The other variations on this theme are if there are references to
"arrays" with or without a zero subscript. Bash example:

 $ bash -xc '
typeset -n ref1=a1 ref2=a2 ref3=a3[0] ref4=a4[0]
ref1=foo ref2[0]=foo ref3=foo ref4[0]=foo
echo "${ref1} ${ref2[0]} ${ref3} ${ref4[0]}"
typeset -p {ref,a}{1,2,3,4}'

+ typeset -n ref1=a1 ref2=a2 'ref3=a3[0]' 'ref4=a4[0]'
+ ref1=foo
+ ref2[0]=foo
+ ref3=foo
+ ref4[0]=foo
+ echo 'foo foo foo foo'
foo foo foo foo
+ typeset -p ref1 ref2 ref3 ref4 a1 a2 a3 a4
declare -n ref1="a1"
declare -a ref2=([0]="foo")
declare -n ref3="a3[0]"
declare -a ref4=([0]="foo")
declare -- a1="foo"
/home/ormaaj/doc/programs/bash-build/bash: line 4: typeset: a2: not found
declare -a a3=([0]="foo")
/home/ormaaj/doc/programs/bash-build/bash: line 4: typeset: a4: not found

I think the mksh result for that code is most like what bash is
probably going for.
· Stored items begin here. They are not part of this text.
Lattice="10.5 0 0 0 10.5 0 0 0 31" pbc="T T F"
O 4.05 3.231 5.403
O 6.595 4.036 5.475
O 1.349 4.02 5.655
O 7.47 6.649 5.666
O 6.12 1.372 5.812
O 5.039 7.69 5.821
O 3.249 5.728 5.885
Si 5.555 2.891 5.987
O 6.96 9.418 6.022
Si 2.902 4.169 6.135
O 9.084 4.483 6.074
Si 7.578 5.099 6.24
Si 6.583 7.89 6.302
O 8.576 0.774 6.494
Si 0.034 3.964 6.64
Si 3.808 7.034 6.65
Si 7.029 0.372 6.748
O 2.605 8.134 6.759
O 0.008 2.388 7.027
O 0.534 10.145 6.991
Si 9.966 0.881 7.304
O 5.448 2.96 7.594
Si 1.488 8.949 7.645
O 2.979 3.756 7.726
O 0.316 5.029 7.831
O 6.995 5.216 7.775
O 6.71 7.757 7.926
O 4.504 6.445 8.024
O 0.514 7.755 8.201
O 6.599 0.377 8.373
Si 6.077 6.374 8.493
Si 4.164 3.02 8.551
O 2.411 9.719 8.731
O 9.461 0.794 8.834
Si 0.559 6.25 8.842
O 3.743 1.508 8.959
Si 7.917 0.436 9.421
O 2.04 6.204 9.508
Si 2.925 0.377 9.709
O 4.383 3.719 9.99
O 9.925 6.204 10.008
O 6.129 6.372 10.105
O 8.125 9.505 10.181
O 1.696 1.207 10.31
O 7.565 1.554 10.564
O 3.717 10.136 10.909
Si 2.392 6.423 11.078
O 0.09 9.812 11.203
O 3.592 7.493 11.334
O 10.02 1.908 11.366
Si 0.687 0.814 11.475
Si 3.967 3.989 11.537
Si 9.058 9.361 11.517
O 2.658 4.932 11.625
Si 6.275 5.915 11.65
Si 10.095 6.568 11.589
O 7.657 5.095 11.707
O 1.11 7.058 11.818
Si 8.529 1.596 11.882
O 9.096 7.807 11.994
Si 3.684 8.973 12.019
O 5.139 4.905 12.115
O 8.502 0.07 12.521
O 10.005 5.189 12.465
O 3.783 2.747 12.568
Si 8.62 4.456 12.819
O 1.343 0.9 12.925
O 8.313 2.85 12.876
O 6.301 6.992 12.852
O 5.028 9.167 12.891
O 2.463 9.103 13.1
Si 5.639 8.042 13.895
O 5.86 3.132 14.041
O 8.324 4.849 14.377
Mo 2.025 10.378 14.403
Mo 3.858 2.895 14.516
O 6.86 8.702 14.746
O 3.28 4.432 14.837
O 2.499 1.745 14.854
O 4.514 7.542 14.955
Mo 6.899 4.007 15.216
O 0.61 9.951 15.181
O 3.377 9.937 15.557
O 5.958 5.31 15.837
O 1.865 7.529 15.866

It mostly treats `ref[0]` as `ref` both when
assigning and dereferencing.

 $ mksh -xc '
typeset -n ref1=a1 ref2=a2 ref3=a3[0] ref4=a4[0]
ref1=foo ref2[0]=foo ref3=foo ref4[0]=foo
echo "${ref1} ${ref2[0]} ${ref3} ${ref4[0]}"
typeset -p {ref,a}{1,2,3,4}'
+ typeset -n 'ref1=a1' 'ref2=a2' 'ref3=a3[0]' 'ref4=a4[0]'
+ ref1=foo ref2[0]=foo ref3=foo ref4[0]=foo
+ echo 'foo foo foo foo'
foo foo foo foo
+ typeset -p ref1 ref2 ref3 ref4 a1 a2 a3 a4
typeset -n ref1=a1
typeset -n ref2=a2
typeset -n ref3='a3[0]'
typeset -n ref4='a4[0]'
typeset a1=foo
set -A a2
typeset a2[0]=foo
set -A a3
typeset a3[0]=foo
set -A a4
typeset a4[0]=foo

ksh93 also does that except ref4 which understandably assigns to a4[0][0].